▸ TEXT:
━━━━━━━━━━
# Justin Jankunas Doctoral Dissertation Award in Chemical Physics

Please honor Justin’s legacy with your donation to support the endowment of this award. Your gift will help to encourage and recognize other promising chemical physicists.

In 2015, the APS Division of Chemical Physics (DCP) renamed the division’s new doctoral thesis award as the Justin Jankunas Doctoral Dissertation Award in Chemical Physics. The renaming, established with friends, family, and colleagues of Justin Jankunas, honors his memory and work as a promising young chemical physicist at the beginning of a promising career.
━━━━━━━━━━
▸ PROBLEM DESCRIPTION:
Answer these questions using the text about the Justin Jankunas Doctoral Dissertation Award in Chemical Physics.
1. What will a donation to the award's endowment help to encourage and recognize?
2. In what year was the division's new doctoral thesis award renamed?
3. With whom was the renaming established?

▸ RECORDED DATA:
━━━━━━━━━━
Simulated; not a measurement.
{"material": "Cr(110) on MoB(112) (α-MoB structure)", "family": "metal films on ceramics with which they would react", "design": {"metal": "Cr(110)", "substrate": "MoB(112)"}, "interface": "Cr(110) on MoB(112) (α-MoB structure)", "metal_structure": "bcc", "model": "A clean film on a clean face, at 0 K. It is strained to a common cell with at least six of its atoms to a layer, and never to a smaller one or a multiple of that, even where the two lattices match, so it usually meets the face at many different sites. The work of adhesion is the work to part them, or twice the metal's surface energy if that is less. The contact angle follows from it by the Young–Dupré equation.", "method": "r²SCAN+rVV10 with PAW at 450 eV, in our DFT code. The learned potential PET-MAD searched for the face's reconstruction and the film's placing, and DFT relaxed the lowest that it found, with the ceramic's lower half held and the film's outer layers rigid. There is no dipole correction. Each material's crystal and surface energy, and an insulator's band edges, were calculated once beforehand, and aren't among this design's timed runs.", "check_against_measurements": {"summary": "This method failed its check. On 45 pairs that would react, changes in the work of adhesion were 1.3 J/m² from those of liquid drops, mostly read at second hand, where 0.45 was allowed and predicting none gives 0.94. Under half of the large changes had the right sign. The drops' works were divided by 0.78, for temperature. A real drop lies on the products of its reaction, while this film lies on the unreacted crystal. The angle was not scored, and the height and any barrier are unchecked.", "properties": {}}, "warnings": ["This method makes chromium far too magnetic, with 2.4 to 2.8 μB inside test films and a lattice constant of 2.945 Å in our DFT code, and 2.7 μB and 2.950 Å for the crystal in VASP, against a measured 0.62 μB and 2.884 Å (as quoted by Harris-Lee et al. 2021, arXiv:2103.02532). Held nonmagnetic, in cells of other strains, its surface energy was a quarter higher, and its work to part about 0.1 J/m² higher on three oxides and 1.0 higher on one nitride. So its values needn't be real chromium's.", "The pair was screened for reactions by a potential with no spin, which can miss this metal's."], "work_of_adhesion_J_per_m2": 4.43, "work_to_part_J_per_m2": 4.43, "work_to_part_before_sides_relax_J_per_m2": 4.85, "work_to_part_by_PET_MAD_J_per_m2": 5.02, "given_back_as_sides_relax_J_per_m2": {"film": 0.14, "ceramic": 0.28}, "contact_angle_degrees": 66, "metal_surface_energy_J_per_m2": 3.13, "ceramic_surface_energy_mean_of_both_faces_J_per_m2": 3.06, "first_layer_above_highest_ceramic_atom_angstrom": 1.79, "first_layer_to_nearest_ceramic_atom": {"Cr–B": {"least_angstrom": 2.17, "mean_angstrom": 2.38, "film_atoms": 12, "film_atoms_near_the_least": 10, "near_means_within_angstrom": 0.35}, "Cr–Mo": {"least_angstrom": 2.43, "mean_angstrom": 2.7, "film_atoms": 12, "film_atoms_near_the_least": 6, "near_means_within_angstrom": 0.35}}, "in_the_top_angstrom_of_a_cell_of_the_bare_face": "4 B and 4 Mo", "area_angstrom2": 77.0, "film_principal_strains": [0.05, -0.004], "angle_as_laid_between_film_shortest_in_plane_bond_and_face_shortest_repeat_degrees": 56.1, "k_mesh": [3, 3, 1], "crystals": ["MoB is indexed in I41/amd, with a = 3.111 Å, c = 16.931 Å, as DFT relaxed it. It started from the Crystallography Open Database's entry 9008953, which PET-MAD relaxed first."], "structure_relaxed_by_PET_MAD": {"cell_angstrom": [[0.0, 8.747, 0.0], [-8.8, 0.0, 0.0], [0.0, 0.0, 25.8]], "elements": ["B", "B", "B", "B", "Mo", "Mo", "Mo", "Mo", "Mo", "Mo", "Mo", "Mo", "B", "B", "B", "B", "B", "B", "B", "B", "Mo", "Mo", "Mo", "Mo", "Mo", "Mo", "Mo", "Mo", "B", "B", "B", "B", "B", "B", "B", "B", "Mo", "Mo", "Mo", "Mo", "Mo", "Mo", "Mo", "Mo", "B", "B", "B", "B", "B", "B", "B", "B", "Mo", "Mo", "Mo", "Mo", "Mo", "Mo", "Mo", "Mo", "B", "B", "B", "B", "Cr", "Cr", "Cr", "Cr", "Cr", "Cr", "Cr", "Cr", "Cr", "Cr", "Cr", "Cr", "Cr", "Cr", "Cr", "Cr", "Cr", "Cr", "Cr", "Cr", "Cr", "Cr", "Cr", "Cr", "Cr", "Cr", "Cr", "Cr", "Cr", "Cr", "Cr", "Cr", "Cr", "Cr", "Cr", "Cr", "Cr", "Cr", "Cr", "Cr", "Cr", "Cr", "Cr", "Cr", "Cr", "Cr", "Cr", "Cr"], "positions_angstrom": [[-1.114, 6.449, 5.5], [-5.514, 6.449, 5.5], [-4.388, 2.076, 5.5], [-8.788, 2.076, 5.5], [-2.19, 2.667, 5.799], [-6.59, 2.667, 5.799], [-3.31, 7.04, 5.798], [-7.711, 7.04, 5.798], [-1.107, 0.04, 6.126], [-5.507, 0.04, 6.126], [-4.393, 4.414, 6.125], [-8.794, 4.414, 6.125], [-2.172, 5.077, 5.868], [-6.572, 5.077, 5.868], [-3.328, 0.704, 5.869], [-7.728, 0.704, 5.869], [-3.306, 5.819, 7.602], [-7.706, 5.819, 7.602], [-2.195, 1.445, 7.602], [-6.595, 1.445, 7.602], [-4.374, 2.12, 7.812], [-8.774, 2.12, 7.812], [-1.127, 6.493, 7.812], [-5.528, 6.493, 7.812], [-3.3, 8.232, 8.207], [-7.7, 8.232, 8.207], [-2.2, 3.859, 8.207], [-6.6, 3.859, 8.207], [-4.4, 4.54, 8.384], [0.0, 4.54, 8.384], [-1.1, 0.167, 8.384], [-5.5, 0.167, 8.384], [-1.101, 5.265, 9.733], [-5.512, 5.27, 9.759], [-4.401, 0.892, 9.732], [0.011, 0.897, 9.76], [-2.186, 1.583, 9.895], [-6.594, 1.57, 9.927], [-3.315, 5.955, 9.895], [-7.707, 5.942, 9.927], [-1.106, 7.696, 10.359], [-5.524, 7.7, 10.378], [-4.393, 3.322, 10.359], [-8.775, 3.326, 10.38], [-2.196, 4.006, 10.515], [-6.598, 4.018, 10.552], [-3.305, 8.38, 10.515], [-7.704, 8.391, 10.551], [-3.276, 4.713, 11.914], [-7.713, 4.685, 12.044], [-2.224, 0.34, 11.914], [-6.587, 0.313, 12.044], [-4.39, 1.03, 12.016], [-8.812, 1.062, 12.084], [-1.108, 5.402, 12.017], [-5.485, 5.435, 12.083], [-3.259, 7.092, 12.386], [-7.806, 7.129, 12.432], [-2.24, 2.72, 12.387], [-6.492, 2.756, 12.433], [-4.34, 3.547, 12.762], [-8.757, 3.286, 12.76], [-1.159, 7.92, 12.762], [-5.542, 7.659, 12.76], [-5.75, 9.058, 14.343], [-5.633, 13.118, 14.482], [-8.663, 8.743, 14.482], [-8.545, 13.433, 14.342], [-11.401, 9.089, 14.14], [-11.696, 13.459, 14.143], [-4.249, 11.039, 14.44], [-4.329, 6.778, 14.514], [-7.393, 10.985, 14.525], [-6.906, 6.61, 14.525], [-9.97, 11.148, 14.515], [-10.049, 6.664, 14.44], [-5.703, 11.048, 16.356], [-5.655, 6.686, 16.395], [-8.643, 11.059, 16.396], [-8.596, 6.675, 16.356], [-11.55, 11.098, 16.308], [-11.548, 6.725, 16.306], [-4.211, 8.907, 16.262], [-4.209, 13.258, 16.307], [-7.146, 8.846, 16.331], [-7.152, 13.22, 16.331], [-10.089, 8.884, 16.306], [-10.088, 13.28, 16.262], [-5.683, 8.879, 18.217], [-5.683, 13.252, 18.217], [-8.617, 8.879, 18.217], [-8.617, 13.252, 18.217], [-11.55, 8.879, 18.217], [-11.55, 13.252, 18.217], [-4.216, 11.065, 18.217], [-4.216, 6.692, 18.217], [-7.15, 11.065, 18.217], [-7.15, 6.692, 18.217], [-10.083, 11.065, 18.217], [-10.083, 6.692, 18.217], [-5.683, 11.065, 20.3], [-5.683, 6.692, 20.3], [-8.617, 11.065, 20.3], [-8.617, 6.692, 20.3], [-11.55, 11.065, 20.3], [-11.55, 6.692, 20.3], [-4.216, 8.879, 20.3], [-4.216, 13.252, 20.3], [-7.15, 8.879, 20.3], [-7.15, 13.252, 20.3], [-10.083, 8.879, 20.3], [-10.083, 13.252, 20.3]]}, "structure_relaxed_by_DFT": {"cell_angstrom": [[0.0, 8.747, 0.0], [-8.8, 0.0, 0.0], [0.0, 0.0, 25.8]], "elements": ["B", "B", "B", "B", "Mo", "Mo", "Mo", "Mo", "Mo", "Mo", "Mo", "Mo", "B", "B", "B", "B", "B", "B", "B", "B", "Mo", "Mo", "Mo", "Mo", "Mo", "Mo", "Mo", "Mo", "B", "B", "B", "B", "B", "B", "B", "B", "Mo", "Mo", "Mo", "Mo", "Mo", "Mo", "Mo", "Mo", "B", "B", "B", "B", "B", "B", "B", "B", "Mo", "Mo", "Mo", "Mo", "Mo", "Mo", "Mo", "Mo", "B", "B", "B", "B", "Cr", "Cr", "Cr", "Cr", "Cr", "Cr", "Cr", "Cr", "Cr", "Cr", "Cr", "Cr", "Cr", "Cr", "Cr", "Cr", "Cr", "Cr", "Cr", "Cr", "Cr", "Cr", "Cr", "Cr", "Cr", "Cr", "Cr", "Cr", "Cr", "Cr", "Cr", "Cr", "Cr", "Cr", "Cr", "Cr", "Cr", "Cr", "Cr", "Cr", "Cr", "Cr", "Cr", "Cr", "Cr", "Cr", "Cr", "Cr"], "positions_angstrom": [[-1.114, 6.449, 5.5], [-5.514, 6.449, 5.5], [-4.388, 2.076, 5.5], [-8.788, 2.076, 5.5], [-2.19, 2.667, 5.799], [-6.59, 2.667, 5.799], [-3.31, 7.04, 5.798], [-7.711, 7.04, 5.798], [-1.107, 0.04, 6.126], [-5.507, 0.04, 6.126], [-4.393, 4.414, 6.125], [-8.794, 4.414, 6.125], [-2.172, 5.077, 5.868], [-6.572, 5.077, 5.868], [-3.328, 0.704, 5.869], [-7.728, 0.704, 5.869], [-3.306, 5.819, 7.602], [-7.706, 5.819, 7.602], [-2.195, 1.445, 7.602], [-6.595, 1.445, 7.602], [-4.374, 2.12, 7.812], [-8.774, 2.12, 7.812], [-1.127, 6.493, 7.812], [-5.528, 6.493, 7.812], [-3.3, 8.232, 8.207], [-7.7, 8.232, 8.207], [-2.2, 3.859, 8.207], [-6.6, 3.859, 8.207], [-4.4, 4.54, 8.384], [0.0, 4.54, 8.384], [-1.1, 0.167, 8.384], [-5.5, 0.167, 8.384], [-1.096, 5.261, 9.725], [-5.506, 5.263, 9.748], [-4.404, 0.888, 9.725], [0.006, 0.89, 9.748], [-2.197, 1.573, 9.881], [-6.602, 1.567, 9.902], [-3.304, 5.946, 9.881], [-7.699, 5.941, 9.902], [-1.102, 7.679, 10.357], [-5.511, 7.686, 10.366], [-4.399, 3.306, 10.357], [-8.79, 3.313, 10.366], [-2.208, 4.013, 10.515], [-6.603, 4.007, 10.538], [-3.292, 8.386, 10.514], [-7.698, 8.381, 10.538], [-3.276, 4.712, 11.94], [-7.711, 4.673, 12.017], [-2.224, 0.338, 11.94], [-6.59, 0.3, 12.017], [-4.413, 1.043, 11.99], [-8.809, 1.062, 12.039], [-1.088, 5.416, 11.99], [-5.492, 5.435, 12.039], [-3.27, 7.097, 12.348], [-7.781, 7.128, 12.398], [-2.23, 2.723, 12.348], [-6.52, 2.755, 12.398], [-4.352, 3.528, 12.729], [-8.783, 3.3, 12.722], [-1.149, 7.901, 12.728], [-5.518, 7.673, 12.722], [-5.749, 9.026, 14.447], [-5.664, 13.167, 14.555], [-8.636, 8.794, 14.555], [-8.551, 13.4, 14.447], [-11.501, 9.009, 14.326], [-11.599, 13.382, 14.326], [-4.237, 11.062, 14.53], [-4.321, 6.752, 14.575], [-7.292, 11.036, 14.651], [-7.008, 6.663, 14.65], [-9.979, 11.126, 14.575], [-10.063, 6.689, 14.529], [-5.693, 11.069, 16.606], [-5.668, 6.714, 16.638], [-8.632, 11.087, 16.638], [-8.606, 6.695, 16.606], [-11.546, 11.099, 16.553], [-11.554, 6.726, 16.553], [-4.214, 8.915, 16.548], [-4.206, 13.266, 16.573], [-7.151, 8.878, 16.609], [-7.149, 13.251, 16.608], [-10.094, 8.893, 16.573], [-10.086, 13.288, 16.548], [-5.683, 8.894, 18.653], [-5.683, 13.268, 18.653], [-8.617, 8.894, 18.653], [-8.617, 13.268, 18.653], [-11.55, 8.894, 18.653], [-11.55, 13.268, 18.653], [-4.216, 11.081, 18.653], [-4.216, 6.708, 18.653], [-7.15, 11.081, 18.653], [-7.15, 6.708, 18.653], [-10.083, 11.081, 18.653], [-10.083, 6.708, 18.653], [-5.683, 11.081, 20.735], [-5.683, 6.708, 20.735], [-8.617, 11.081, 20.735], [-8.617, 6.708, 20.735], [-11.55, 11.081, 20.735], [-11.55, 6.708, 20.735], [-4.216, 8.894, 20.736], [-4.216, 13.268, 20.736], [-7.15, 8.894, 20.736], [-7.15, 13.268, 20.736], [-10.083, 8.894, 20.736], [-10.083, 13.268, 20.736]]}, "notes_on_the_results": {"warnings": ["By PET-MAD's energies of known phases, these two would react, by 0.05 eV an atom. This is their contact before any new phase has grown."]}, "run_times": ["search of a film's placings with PET-MAD (112 atoms): 90 s on 16 vCPUs (Intel Xeon).", "r²SCAN+rVV10 relaxation of a slab in our DFT code (112 atoms): 439 s on 60 vCPUs (Intel Xeon).", "r²SCAN+rVV10 relaxation of a slab in our DFT code, 6 runs (48 to 64 atoms): 47 to 435 s each on 16 vCPUs (Intel Xeon)."]}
━━━━━━━━━━
▸ SOLUTION TO THIS TASK:
1. It will help to encourage and recognize other promising chemical physicists.
2. It was renamed in 2015.
3. It was established with friends, family, and colleagues of Justin Jankunas.